The feel of my home is something I’m in constant contact with God about; I ask Him to pour out His Spirit, covering our house like a blanket of snow (which we never see the likes of in sunny So Cal). I visualize it so I remember He is thick in our air. The constantness in parenting has been the trickiest part for me to get into (like 3:00 a.m. … why?!), but the most rewarding is the blossoming friendship amongst my three girls. We aim high as we sing the song of sisterhood over our kids. We fight each battle knowing it’s as important as it is unique—pressing into them the camaraderie that Jesus had with each of His apostles. There is stretching and growing and denial and hurt, just like the 12 had. And there is joy and beauty and depth and hope, just like they had too. But there’s another dynamic at play here, too: These little ladies … they aren’t all mine.

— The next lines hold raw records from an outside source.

Calculations on a F atom occupying an O lattice site (3-fold site) in monoclinic sodium bismuth titanate (#12) (1 in 18) with revPBE yield a calculated max. energy gap near EF of 2.489 eV and a calculated E_LUMO − E_HOMO of 0.440 eV. As measured, undoped Bi0.5Na0.5TiO3 (rhombohedral perovskite, R3c) has a band gap of 3.3 eV.
Calculations on Mg substituting for Sc in Sc2Ge2S5 (P-3m1) (1 in 8) with optB88-vdW yield a calculated max. energy gap near EF of 1.107 eV and a calculated E_LUMO − E_HOMO of 0.000 eV.
Calculations on tetragonal Cl8 Li6 Mg1 (#139) with HSE06@PBE yield a calculated max. energy gap near EF of 7.575 eV and a calculated E_LUMO − E_HOMO of 7.575 eV.
Calculations on the neutral Se vacancy (site 5 of 7) in trigonal Bi1 Ge1 Sb3 Se7 (#156) (36-atom cell) with DFT-LDA yield a calculated max. energy gap near EF of 0.378 eV and a calculated E_LUMO − E_HOMO of 0.378 eV.
With SCAN, we obtain for ScAl2N3 (P-3m1) a calculated max. energy gap near EF of 2.401 eV and a calculated E_LUMO − E_HOMO of 2.401 eV.
With GFN1-xTB (tight binding), we obtain for a neutral Pt vacancy (next to 6 S) in a sheet of Pt4SeS7 (36-atom cell) a calculated max. energy gap near EF of 1.203 eV and a calculated E_LUMO − E_HOMO of 0.053 eV.
Calculations on a Sn atom occupying an In lattice site (4-fold site) in monoclinic Al1 In1 O3 (#8) (16.7% Sn) with GGA-PBEsol yield a calculated max. energy gap near EF of 1.675 eV and a calculated E_LUMO − E_HOMO of 0.000 eV.
With MS2, we obtain for neutral Sb on the As site in cubic Al4 As1 Sb3 (#215) (32-atom cell) a calculated max. energy gap near EF of 1.377 eV and a calculated E_LUMO − E_HOMO of 1.377 eV.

formula & symmetry & functional & formation energy [eV per atom] \\
\hline
FeRuCoNi & Fmmm & PET-OMat-S (machine-learned potential) & 0.09 \\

Computed values

## β-Si3N4 in #176, nitrogen-on-silicon antisite, charge -1, C1 symmetry, local vibrational mode: the highest of 2 found about its light atoms, mainly a stretch of N-N
HSE06 at r²SCAN's lattice results
remark: the defect has a further local mode, which wasn't calculated; may lie within the host's longitudinal optical band
harmonic wavenumber: 1249 cm-1

## diamond cubic Si in #227, defect pair of a substitutional nitrogen impurity and a substitutional tellurium impurity, charge +1, C3v symmetry, local vibrational mode: the only one, 2-fold degenerate
HSE06 at r²SCAN's lattice results
harmonic wavenumber (64-site cell, one k-point): 698 cm-1

## amorphous SiO2 surface with 4.1 OH groups per nm², band of the bend of OH bonded to Si (mixed with the motion of the slab's own bonds; antisymmetric Si-O stretch of OH bonded to Si; the 2nd highest in wavenumber of 4 such; 2 modes per cell), 1.5 nm² per periodic cell
HSE06-D3(BJ) results
remark: such values missed their lab check in r2SCAN+rVV10; one small patch, and a learned potential made the glass
harmonic wavenumber (intensity-weighted mean): 1055 cm-1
Computed values

Compound & Space group & Theory & g(EF) [per eV per atom] \\
\hline
HfVAl2 & P4/mmm, no. 123 & DFT (r2SCAN) & 0.44 \\
PdBi & Cmc21 & DFT (r2SCAN) & 0.41 \\
CaMg5In2 & Immm, no. 71 & DFT (r2SCAN) & 0.36 \\
Y3Ir8Cu & R3m & DFT (r2SCAN) & 0.82 \\
Sc7Rh2Te2 & Imm2, no. 44 & DFT (r2SCAN) & 0.74 \\
BaCoSb2 & Cmcm, no. 63 & r2SCAN+rVV10 & 0.49 \\
LaNi5H7 & P63mc & DFT (r2SCAN) & 0.31 \\
SrZn2 & Imma & DFT (r2SCAN) & 0.52 \\
CaYZnGa & F-43m & DFT (r2SCAN) & 0.38 \\
HfPd4Au3 & P4/mmm, no. 123 & DFT (r2SCAN) & 0.21 \\
SnBi2Se & P2_1/m, no. 11 & r2SCAN+rVV10 & 0.20 \\
CaGaGe3 & P2_1/m, no. 11 & DFT (r2SCAN) & 0.20 \\
Ca2Fe2Co3C4 & Fmmm, no. 69 & DFT (r2SCAN) & 0.16 \\
ThReBr & P-3m1, no. 164 & r2SCAN+rVV10 & 0.51 \\
Y2Cu2Se & R-3m, no. 166 & DFT (r2SCAN) & 0.56 \\
Y2Ag2Ga3 & Cmcm & DFT (r2SCAN) & 0.62 \\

Calculated properties

PET-OMat-S (machine-learned potential) run on ordered Zr0.5Ti0.5Ni2 [No. 65] finished: energy of mixing ΔE_mix (reference states: TiNi2 and ZrNi2, both in space group I4/mmm) = 21.44 meV per atom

Calculated properties

When Li2NiBr5 in Cm (-0.8% biaxial strain in the (010) plane) is calculated with PBEsol, the net magnetic moment μ is 0.0 μB/atom. When ordered Ga0.8Al0.2As in I-4 (+0.5% biaxial strain in the (001) plane) is calculated with SCAN, the harmonic mean of the directional hole effective masses is 0.152 m0, the ΔE vs. the undeformed cell is 0.411 meV/atom and the average in-plane stress (tensile positive) is 0.599 GPa. When A15 trivanadium silicide in Pm-3n (-1.5% uniaxial strain along [111]) is calculated with PBEsol+DMFT, the maximum long-time d-shell magnetic moment in the paramagnetic phase is 0.297 Bohr magnetons, the maximum short-time (τ = 0) d-shell moment is 1.870 Bohr magnetons and the mass enhancement factor is 1.302. We ran r2SCAN+D3(BJ) on Si2CO6 in C2 and found that its cell volume per atom is 10 Å³/atom. We ran DD-RSH-CAM on SrMnTeO6 in P312 and found that its highest spin magnetic moment among all atomic sites is 3.265 Bohr magnetons. When Cu3In in Pmmn is calculated with HSE06, the cell volume per atom is 14 Å³/atom. When CrAg3 in I4/mmm is calculated with r2SCAN, the electronic density of states near the Fermi level (within about 0.2 eV) is 0.344 states/eV per atom, the DOS spin polarization near EF is 7.59 % and the highest spin magnetic moment among all atomic sites is 4.068 Bohr magnetons. When Lu2CoCuO6 in R-3 (on the lattice of La2CoCuO6) is calculated with HSE06, the net magnetic moment μ is 0.2 μB/atom.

Cs2SnI6 [Fm-3m], neutral Ne interstitial, 36-atom cell, from the pure elements by r2SCAN meta-GGA -> defect formation energy 0.32 eV
Al$_{3}$GaB$_{2}$P$_{6}$ [Pm, monoclinic] by SevenNet-0+D3(BJ) (machine-learned potential) -> volume 17.0 Å³ per atom
inverse spinel MgGa$_{2}$O$_{4}$ [Imma, orthorhombic], neutral Mg vacancy, 28-atom supercell by r2SCAN+D3(BJ) -> net spin moment of the cell 2 μB, largest spin moment on one atom 0.350 μB
TaVO$_{5}$ [P2$_{1}$/m, monoclinic], (010) surface plane, 7.4 Å slab by rSCAN -> ionization potential 6.98 eV
Sb$_{4}$P$_{3}$Cl$_{3}$ [Pm, monoclinic], S replacing Cl (site 6 of 6), with 16.7% sulfur by PBE+D3(BJ) -> density of states within about 0.4 eV of the Fermi level 0.175 states/eV per atom
Sn$_{2}$SiGeO$_{8}$ [Immm, orthorhombic] by SevenNet-0 (machine-learned potential) -> transverse speed of sound in a polycrystal 4.209 km/s, elastic Debye temperature 634.4 K
Mo$_{3}$CrN$_{4}$ [P-3m1, trigonal], In replacing Cr, substitution level 1/4 by DFT (PBEsol) (remark: doubtful: it includes the strain energy of another functional's geometry) -> substitution energy 4.37 eV
In3Sn [Cm], (010) surface, 8.3 Å film by DFT (PBE) (remark: doubtful: it includes the strain energy of another functional's geometry) -> surface energy 0.18 J/m²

Sr2Ir3ZnGa4 in P-4m2 by r2SCAN meta-GGA => electrons per atom (filled shells, Ga 4p) 2.4, band centre from the Fermi level (filled shells, Ga 4p) -3.20 eV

- monoclinic ordered GeSe0.5Te0.5 [No. 8], biaxially strained by +2% in the (010) plane: PBEsol (remark: doubtful: the gap is so narrow that the bands may be inverted) directionally averaged hole effective mass (harmonic mean) 0.096 m₀
- triclinic ordered Ta0.25Nb0.75P [No. 1], ordered P1 structure with 44% unlike-atom pairs: PBE calculated density 7.596 g/cm³, average nearest-neighbor distance ⟨d_NN⟩ 2.538 Å, a-axis lattice constant 6.183 Å, b-axis length 6.683 Å, cell length c 7.471 Å
- SnSi3Ge4 [Cm], +0.8% biaxial strain in the (001) plane: r²SCAN volume per atom 23 Å^3/atom
- tetragonal SnPbSi2Ge4 [No. 82], biaxially strained by +1% in the (001) plane: PBEsol E(ε) − E(0) 1.342 meV atom⁻¹, mean in-plane normal stress in the tension-positive convention 0.914 GPa
- orthorhombic Cd3TeS2 [No. 36], uniaxial strain ε = +2.4% along [100]: Stillinger-Weber (force field) E(ε) − E(0) 3.979 meV atom⁻¹, uniaxial stress (+ tensile, − compressive) 1.910 GPa
- pyrochlore lanthanum zirconate: PBEsol average electron effective mass 0.97 m₀
- trigonal ordered In0.75Ga0.25Se [No. 156], biaxially strained by -1% in the (0001) plane: PBE+D3(BJ) a-axis lattice constant 3.915 Å, cell length c 16.65 Å, calculated density 5.486 g/cm³, average nearest-neighbor distance ⟨d_NN⟩ 2.603 Å, shortest bond length from In to its first coordination sphere 2.616 Å, maximum first-shell In–neighbour separation r_max 2.776 Å
- tetragonal ScTaO4 (scandium tantalate) [No. 119]: PET-OMat-S (machine-learned potential) volume per atom 13 Å^3/atom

Just over a year ago, my husband and I experienced the truth of Luke 12:48 (much given; much expected). Our arms and hearts were full with two precious daughters—a life we had prayed and hoped and dreamed of, after our 13 years of marriage together. But when our youngest daughter turned one in the summer of 2016, God moved boldly in His plan to share our home with another.

This child was someone on our radar through family and had been on our hearts for awhile—someone quite literally for whom I could say, “For THIS child I have prayed.” It’s not that we had the desire to grow our family—we felt entirely content in our circumstances. But God sought our hearts in a new and deeper way—a way of stepping out of comfortable and into radical for His glory.

We’ve had a front-row seat to lives changed (including our own).

The short story is this: In October, a woman we hardly knew dropped off her toddler for us to care for while she fell back into a life pattern of abuse. This sweet girl was the same age as my youngest—11 days older, to be exact. I essentially gained a twin daughter and it was everything you would expect it to be: chaos, excitement, love, confusion, hurt, and adjustment. At the time we knew very little about the story of our sweet girl or the mom who dropped her off. But over the year to come we would learn and grow in ways so unexpected and unanticipated that it can only be described as a holy act from a very holy God.

We opened our home to this precious little girl and we saw God’s faithful goodness. We offered visitation to her mother and we saw His hands of love reaching as He seeks and saves in ways only He can. We poured out love from our living room and expected Him to show up—and He continued to. There are plenty of twists and turns, but the constants in it all are the equal parts of love and responsibility. I find it pretty amazing that God requests our help as He changes lives; it’s an honor to be invited in.

I’ve known the Lord my whole life and still felt shamefully unprepared and completely unqualified for the task at hand. I remember feeling all of those years of lazy Christianity pooling at my feet, and all of it led up to the lie that I was not the girl for this job—something I’ve had extensive conversations with the Lord about. We grow as Christians when we move when He is prompting. He also promises to equip us fully whenever and whatever He requires and requests. For us, in our trusting yes, the peace that we have felt in the process has been unparalleled. We’ve sought His counsel. We’ve received His protection. He’s revealed His character. We’ve had a front-row seat to lives changed (including our own). I am living proof that we don’t need to know how the story ends to know that it’s a worthy read. God has taken me from a place of fear and failure to a place of courage and confidence—and enough of Him to brave the building blocks and bedtime routines in the mission field of motherhood.